Food and wine evening at Braidwood’s August 1998

In August 1998 I began a new venture in co-operation with Braidwoods Restaurant in Ayrshire, Scotland, to present special food and wine dinners. These are my notes from the inaugural dinner. The event was a sell-out and everyone seemed to have a very enjoyable evening. Before each course I introduced the wine I had chosen to accompany the dish, and led a brief tasting. We then enjoyed a glass of the wine with the course. The evenings was informal, the food was spectacular, there was plenty of conversation and, overall, I was very pleased with the wine/food match.

Baked Seabream on a bed of New Potatoes, Herbs, Olives and Tomato
Rothbury Estate (Hunter Valley, Australia) Verdelho 1997
This was a delicious dish. The fish was seared and served on a little cake of warm potato, olives and tomato that was very richly flavoured and savoury. The Verdelho was one of the smash hits of the evening. With a really aromatic, flowery, almost musky nose, ripe but delicate citrus fruit flavours on the palate and a nice, dry and long finish. With the food the wine seemed slightly sweeter in the mouth – which was lovely – and the acidity in the finish was perfect with the olive and tomato. An impressive wine and something a bit different.

Warm Parmesan Tart with Rocket, Basil and Red Pepper
Aldo Vajra (Piedmont, Italy) Dolcetto d’Alba 1996
Deep, vibrant purple colour. The nose is fairly subdued, but blackberry and raspberry notes emerge. On the palate the wine is both very soft, lush and mouthfilling, and it has significant acidity leading to a very dry finish. It is a wine that’s best on the mid-palate, where it is fleshy, softly smoky and darkly fruited, but curiously it is lacking a little at both ends: it’s not quite punchy enough as it strikes the palate, and it finishes a little short. More restrained than other Dolcetti I’ve tasted, I found it atypically lean, but thankfully it worked very well with the earthy flavour of the parmesan and the lemon based dressing on the salad.

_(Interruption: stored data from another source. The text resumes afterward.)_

Zr20Ta3Nb2V3Rh2 [P1] was studied in ML-r²SCAN, where its bare plasma frequency ωpl equals 1.81 eV.
calcium platinum boride (CaPt6B4) [P-3m1, trigonal] was studied in ML-r²SCAN, where its bare plasma frequency ωpl equals 4.28 eV.
zirconium silicide (Zr3Si) [P63/mmc, hexagonal] was studied in ML-r²SCAN, where its bare plasma frequency ωpl equals 3.43 eV.
Mn5NiS8 [F-43m] was studied in ML-r²SCAN, where its bare plasma frequency ωpl equals 1.92 eV.
Within ML-r²SCAN, intermetallic Y2Ru2In3 [C2/m, monoclinic] is found to have a bare plasma frequency ωpl of 3.25 eV.
zinc copper nickel boride (Zn2CuNi15B6) [P1, triclinic] was studied in ML-r²SCAN, where its bare plasma frequency ωpl equals 2.65 eV.
scandium ruthenium germanide (ScRu6Ge6) [Cmcm, orthorhombic] was studied in ML-r²SCAN, where its bare plasma frequency ωpl equals 2.60 eV.
Within ML-r²SCAN, Sr2LaIn6Ga2Pd4 [R-3m, rhombohedral] is found to have a bare plasma frequency ωpl of 3.99 eV.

# Surrogate-model predictions for possibly hypothetical materials

When the (10-1) surface plane of ordered Mg1.5Zn0.5NbN3 (C2/m) is calculated with ML-DFT (r2SCAN), the E_surf is 1.08 J/m².

When ZrHf4C5 (R-3m) is calculated with ML-DFT (r2SCAN), the shear modulus is 188 GPa.

We ran ML-r2SCAN+rVV10 on the (0001) surface plane of NaLiNClO6 (P3) and found that its VBM depth below vacuum is 6.72 eV.

When the junction between In0.25Al0.4375Ga0.3125N and In0.125Al0.375Ga0.5N, (0001) orientation, at the in-plane lattice constant of In0.25Al0.125Ga0.625N is calculated with ML-HSE06 + SOC (remark: this method failed a lab check), the conduction band offset ΔE_c (positive if lower in In0.25Al0.4375Ga0.3125N) is 0.21 eV.

When the (11-20) surface plane of SnSb2Se (R3m) is calculated with ML-r2SCAN+rVV10, the E_surf is 0.47 J/m².

We ran ML-DFT (PBEsol) on the (100) surface of MgTi3N4 (Pm-3m) and found that its E_surf is 1.43 J/m².

When Co2MnO6 (P-1) is calculated with ML-r2SCAN+U, the optical dielectric constant is 8.1.

When IrSe2 (Pm) is calculated with ML-GW (G0W0@HSE06), the estimated energy band gap is 0.64 eV.

We ran ML-DFT (r2SCAN) on SiBAlON glass (23.7 at.% Si, 10.3 at.% B, 5.5 at.% Al, 39.3 at.% O and 21.2 at.% N) (remark: a learned potential made the glass) and found that its ε_s is 5.43.

We ran ML-r2SCAN+rVV10 with HSE06 band edges on C2/m NbAs2(20-1) on Fm-3m K2O(111) (remark: this method failed a lab check) and found that its Schottky barrier height for electrons is 2.47 eV.

We ran ML-RPBE on the (041) surface of YNiGe3 (Cmmm) and found that its RPBE ΔE_ads(*H) is 0.00 eV.

We ran ML-r2SCAN+rVV10 on YSb(100) (Fm-3m)/SrTiO3(100) (Pm-3m) (remark: this method failed a lab check) and found that its work of separation (WoS) is 1.09 J/m².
| Formula | Symmetry | System | Method | Migration energy [eV] |
|---|---|---|---|---|
| YCo₂Al₂B | P4/mmm, No. 123 | B vacancy (Vac_{B}) diffusion, path: the easiest | ML-r2SCAN on a learned potential's paths | 2.60 |
| CsC₈Bi₃ | P2₁/m, No. 11 | Cs vacancy (Vac_{Cs}) diffusion, path: the easiest | ML-r2SCAN on a learned potential's paths | 0.71 |
| CaPbSe3 | R-3 | Ca migration by the interstitial mechanism, charge: 2, path: the easiest | ML-r2SCAN on a learned potential's paths | 0.83 |
| BaAuGa2 | Cmcm | Ba migration by the vacancy mechanism, path: the easiest | ML-r2SCAN on a learned potential's paths | 0.88 |
| CuZn₂GaTe₄ | I-42m, No. 121 | Ga hopping between interstitial positions, ion charge: 1, path: the easiest | ML-r2SCAN on a learned potential's paths | 0.64 |
| Mg2(PO4)F | P21/m | F migration by the interstitial mechanism, charge: -1, path: the easiest | ML-r2SCAN on a learned potential's paths | 0.17 |
| LiTlZnSe₂ | P3m1, No. 156 | Zn vacancy (Vac_{Zn}) diffusion, ion charge: 2, path: the easiest | ML-r2SCAN on a learned potential's paths | 0.88 |
| RbSbO3 | Pn-3 | O migration by the interstitial mechanism, charge: -2, path: the easiest | ML-HSE06 on a learned potential's paths | 0.92 |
formula & space group & theory & mean electron mass [electron masses] \\
\hline
SiInO₃ & P2₁/m & ML-r2SCAN+U & 0.76 \\
EuTlPS₄ & Pnma & ML-r2SCAN+rVV10 & 0.75 \\
Y2Te3 & Cc & ML-r2SCAN+rVV10 & 0.55 \\
RuNi₂Na₃O₆ & Fddd & ML-r2SCAN+U & 4.6 \\
SnAlInO₄ & Pc & ML-r2SCAN+rVV10 & 0.73 \\
C16H14Cu2I2S2 & P-1 & ML-r2SCAN+rVV10 & 3.8 \\
GaBeKCl₄ & P2₁/m & ML-r2SCAN+rVV10 & 1.11 \\
Sn₃V₂S₃F₁₆ & P2₁/m & ML-DFT (r2SCAN) & 17.2 \\
Cd(OH)Br (cadmium hydroxide bromide) & P6₃mc & ML-r2SCAN+rVV10 & 0.28 \\
RbSr3TaMo2O12 & Imma & ML-DFT (r2SCAN) & 1.29 \\
K3Cd2ZnF9 & P-3m1 & ML-DFT (r2SCAN) & 0.49 \\
CaRa₂SeO₆ & C2 & ML-DFT (r2SCAN) & 0.49 \\
MnNpBr6 & C2 & ML-r2SCAN+rVV10 & 13.2 \\
AlSO2Cl3 & P-1 & ML-r2SCAN+rVV10 & 12.5 \\
SnPCF₁₃ & Cmmm & ML-r2SCAN+rVV10 & 1.13 \\
CoFe₂Sr₄F₁₇ & P2₁ & ML-r2SCAN+U & 43 \\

compound  space group  case  method  remark  result
In2SbSe  P2/m, No. 10  Sb_In–In_Sb double antisite, charge: 0  ML-r²SCAN  -  ΔE for site exchange of a nearby atom pair 0.99 eV
a-Si0.51B0.24Mg0.2Al0.05O1.204N0.301  -  -  ML-r2SCAN+rVV10  a learned potential made the glass  per-atom formation energy -2.47 eV per atom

A fitted model's guesses for materials that may not exist.

We ran ML-r²SCAN on a learned potential's paths on Zn migration by the vacancy mechanism in ZnBr2 (Fm-3m) (charge: 2, path: the easiest) and found that its migration barrier is 0.62 eV.

When Zn interstitial migration in Hg1 Se8 Zn7 (F-43m, cubic) (ion charge: 2, path: the easiest) is calculated with ML-HSE06 on a learned potential's paths, the migration barrier is 0.76 eV.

Machine-learning estimates for possibly hypothetical materials (not first-principles results).

We ran ML-r²SCAN+rVV10 on the BiCl$_3$ homobilayer (remark: this method failed a lab check) and found that its work of separation is 0.192 J/m^2.
We ran ML-r²SCAN on Pd$_3$NiPt$_2$ (space group Cmmm) and found that its ΔE$_f$ is -0.04 eV atom⁻¹.
We ran ML-r²SCAN on SrTi$_3$V$_3$Pt$_6$Pb$_3$ (space group P2$_1$2$_1$2$_1$) and found that its plasma frequency ω$_p$ is 1.55 eV.
We ran an ML model of a dielectric-dependent hybrid with spin–orbit coupling on the β-AlIn$_{0.25}$Ga$_{0.75}$O$_3$/β-Al$_{0.75}$In$_{0.5}$Ga$_{0.75}$O$_3$ interface, (001) orientation, at the in-plane lattice constant of β-Al$_{0.5}$Ga$_{1.5}$O$_3$ (remark: this method failed a lab check) and found that its valence band discontinuity ΔE$_v$ (positive if higher in the first layer) is -0.29 eV.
* Ag(111) on CeO2(111): ML-r2SCAN+rVV10 with HSE06 band edges barrier height ΦBn 0.84 eV
* cubic Cd3BeS4 in P-43m, No. 215: ML-r2SCAN (remark: without LO-TO splitting) highest Γ-point phonon frequency 453 cm^-1
* tetragonal LaVO4 (lanthanum vanadate) in I4_1/amd, No. 141: ML-r2SCAN modulus of rigidity (G) 35.6 GPa
* 1L-PtSe2/TiN(100) interface: ML-r2SCAN+rVV10 with HSE06 band edges (remark: this method failed a lab check) barrier height ΦBn 0.49 eV
* orthorhombic Y2Si(101) surface in Fddd, No. 70: ML-r2SCAN γ_surf 1.14 J/m²
* orthorhombic Ba2AlSbSe2(001) surface in Pnma, No. 62: ML-r2SCAN ionization potential 3.30 eV
* monoclinic ordered Cs0.4Li0.6Br in C2/m, No. 12: ML-r2SCAN+rVV10 electron band mass 0.39 m_0
* NaCaGe2 in P4/mmm, (311) surface: ML-r2SCAN electron work function 2.83 eV
* monoclinic Hf4BC2 in C2/m, No. 12, neutral carbon vacancy, C-rich chemical potentials: ML-r2SCAN formation energy 2.72 eV
* NdLi4Pd in F-43m, (110) surface: ML-r2SCAN+rVV10 γ_surf 0.79 J/m²
* monoclinic CaMg3Pt in P2_1/m, No. 11: ML-r2SCAN modulus of rigidity (G) 19.9 GPa
* tetragonal Ba3Ce2O5F4(001) surface in I4/mmm, No. 139, from the bulk band edges: ML-r2SCAN ionization potential 4.49 eV
* monoclinic Co2VO3(PO4) in Cm, No. 8: ML-r2SCAN+U (remark: without LO-TO splitting) highest Γ-point phonon frequency 1077 cm^-1
* Nb(110) on MgGa2O4(001): ML-r2SCAN+rVV10 with HSE06 band edges barrier height ΦBn 0.85 eV
* monoclinic Pt8B2P in C2/m, No. 12: ML-r2SCAN predicted E_gap 0.00 eV
* amorphous Zn0.3Na0.3In0.28Ga0.12O1.05: ML-r2SCAN+rVV10 (remark: a learned potential made the glass) Young's modulus 76 GPa
* 1L-GaS/Ag(111) interface: ML-r2SCAN+rVV10 energy per unit area to separate the interface into unrelaxed slabs 0.44 J/m²
* triclinic Ag3Fe9Al(010) surface in P1, No. 1: ML-r2SCAN γ_surf 1.58 J/m²
* TiN(001) on LaPO4(010): ML-r2SCAN+rVV10 with HSE06 band edges barrier height ΦBn 2.21 eV
* amorphous Ta0.74Bi0.16Ti0.1O2.29: ML-r2SCAN+rVV10 (remark: a learned potential made the glass) Young's modulus 86 GPa
* Cmcm DyCl3(021) on P63/mmc MoSe2(0001): ML-r2SCAN+rVV10 (remark: this method failed a lab check) work per unit area to separate the interface into two free surfaces 0.17 J/m²
* 1L-PtSe2/Fe(110) interface: ML-r2SCAN+rVV10 energy per unit area to separate the interface into unrelaxed slabs 1.81 J/m²
* tetragonal RuGe2 in I4/mcm, No. 140: ML-OFR2 E_form -0.12 eV/atom
* tetragonal ZrTiGe(001) surface in I4/mmm, No. 139: ML-PBEsol electron work function 3.20 eV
# Surrogate-model predictions for known or invented materials (not calculations)

Hf21Cu16Sn8Sb3 (P4/nmm) was studied in ML-r2SCAN, where its spectral reflectance R(λ) at 633 nm equals 51.4 %.
As8Fe7O32Sc (P2_12_12_1, no. 19) was studied in ML-r2SCAN+U, where its predicted smallest direct gap equals 2.70 eV.
Cs2Se4SiZn (I-42m, no. 121) was studied in ML-GW (G0W0@r2SCAN), where its predicted minimum vertical band gap in the presence of SOC equals 4.11 eV.
Within ML-r2SCAN, In2IrPd2Rh2Sn (P4mm, no. 99) is found to have an imaginary dielectric function ε2 (interband only) at 3 eV of 10.2.
Within ML-r2SCAN, Ca2PtAu (Amm2) is found to have an imaginary dielectric function ε2 (interband only) at 2 eV of 15.1.
GeLi2O3 (C2/c, no. 15) (absolute temperature 300 K) was studied in ML-r2SCAN, where its 100 × κC/(κP + κC) equals 11.5.
Within ML-r2SCAN+rVV10, AsGeN (P2_1, no. 4) is found to have a zero-point energy of 60.6 meV/atom.
La2O7W (P2_1, no. 4) (absolute temperature 300 K) was studied in ML-r2SCAN+rVV10, where its frequency below which phonons contribute 50% of κL equals 42.1 cm^-1.
Ba3Mg7Ge4 (C2/m) was studied in ML-r2SCAN, where its wavelength of the dip in reflectivity equals 578 nm.
Within ML-r2SCAN, the Sm-Rh-In compound Sm2Rh3In9 (C2/c, no. 15) is found to have an atomisation energy per atom of 3.89 eV atom⁻¹.
Within ML-r2SCAN+rVV10, TlNaCa2Br6 (thallium sodium calcium bromide) (R3, no. 146) is found to have a predicted minimum vertical band gap in the presence of SOC of 4.15 eV.
Within ML-r2SCAN, La3Zn4Si4 (lanthanum zinc silicide) (Immm, no. 71) is found to have a transverse contraction ratio of 0.211.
Machine-learning estimates for materials that may not exist (not simulated directly).

Task: estimate the ML model of a dielectric-dependent hybrid+SOC result for a NaSbO3/K0.5Na0.5NbO3 heterostructure on a (001) KTa0.5Nb0.5O3 substrate (remark: this method failed a lab check).
Answer: VBO (first layer − the second layer) -0.6 eV

Q: What does an ML model of a dielectric-dependent hybrid+SOC give for a PbSnO3/LaScO3 heterostructure on a (001) BaZr0.25Ti0.75O3 substrate (remark: this method failed a lab check)?
A: The VBO (first layer − the second layer) is 0.5 eV.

{"compound": "monoclinic RbCsOHCl", "space_group": "No. 11", "method": "ML-r²SCAN shifted to the HSE06 gap", "long-wavelength birefringence": 0.0086}
{"compound": "Ca3CdCl8", "space_group": "R-3m", "method": "ML-r²SCAN shifted to the HSE06 gap + spin-orbit coupling", "long-wavelength birefringence": 0.042}
{"compound": "SrSi(AsO4)2", "space_group": "C2/m", "method": "ML-r²SCAN shifted to the HSE06 gap", "long-wavelength birefringence": 0.040}
{"compound": "NbP2O6", "space_group": "P-1", "method": "ML-r²SCAN shifted to the HSE06 gap", "long-wavelength birefringence": 0.137}
{"compound": "triclinic Ge9H9Br3Cl2O3", "space_group": "No. 2", "method": "ML-r²SCAN+rVV10 shifted to the HSE06 gap", "long-wavelength birefringence": 0.138}
{"compound": "NaGd(CO3)2", "space_group": "C2/c", "method": "ML-r²SCAN shifted to the HSE06 gap", "long-wavelength birefringence": 0.129}
{"compound": "Bi(SO4)F", "space_group": "C2/m", "method": "ML-r²SCAN shifted to the HSE06 gap", "long-wavelength birefringence": 0.030}
{"compound": "rhombohedral ScZn2LiS4", "space_group": "No. 160", "method": "ML-r²SCAN shifted to the HSE06 gap", "long-wavelength birefringence": 0.071}
{"compound": "CdCO2", "space_group": "R-3m", "method": "ML-r²SCAN shifted to the HSE06 gap", "long-wavelength birefringence": 0.33}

Roast Loin of Lamb with Pommes Anna and a Thyme and Chantrelle sauce
Château Cantemerle (5th growth, Mèdoc, France) 1992
Wonderful lamb, cooked to perfection to be soft and succulent in the mouth. Served with caramelised shallots, the jus was made with Madeira and was rich without being over-powering. The Cantemerle was decanted for 1 hour prior to serving. It is a little less luscious than when last tasted (18 months ago) and came across as a little leaner. It still has good blackcurrant fruit on the nose, and cedar and spicy components. Because ’92 was a relatively poor year in the Mèdoc I’m assuming this wine is just starting to fade a little, with less richness in the mouth. However, iIt was always one of the best ’92s so it’s possible it might just be in an awkward patch from which it will re-emerge. Certainly it still has a long, well-balanced finish that shows its class. A little peppery note shows-up too. Another wine that worked particularly well with the food, proving that lamb and Claret is a bit of a banker in wine/food matching.

Raspberry Mille Fueille and Honey Wafers with Vanilla Ice Cream
Domaine Guirouilh (France) Jurançon Moelleux Vendange Tardive 1995
This wine is stunning. Possibly the wine that made most impression on the group, several of whom professed to never having liked sweet wines in the past. With a beautifully rich, honeyed, melon and honeysuckle nose, there is good weight on the palate and loads of sweet, white fruit. More opulent, melon, pear and peach flavours. Tremendously well balanced and clean through nicely integrated, yet persistant acidity. Wonderful match with the dessert, where the honeyed fruit of the wine intensified the honey in the dish, the ripeness, weight and sweetness of fruit worked well with the vanilla cream and the fine acidity coped admirably with the sharpness of the raspberries. A magical combination.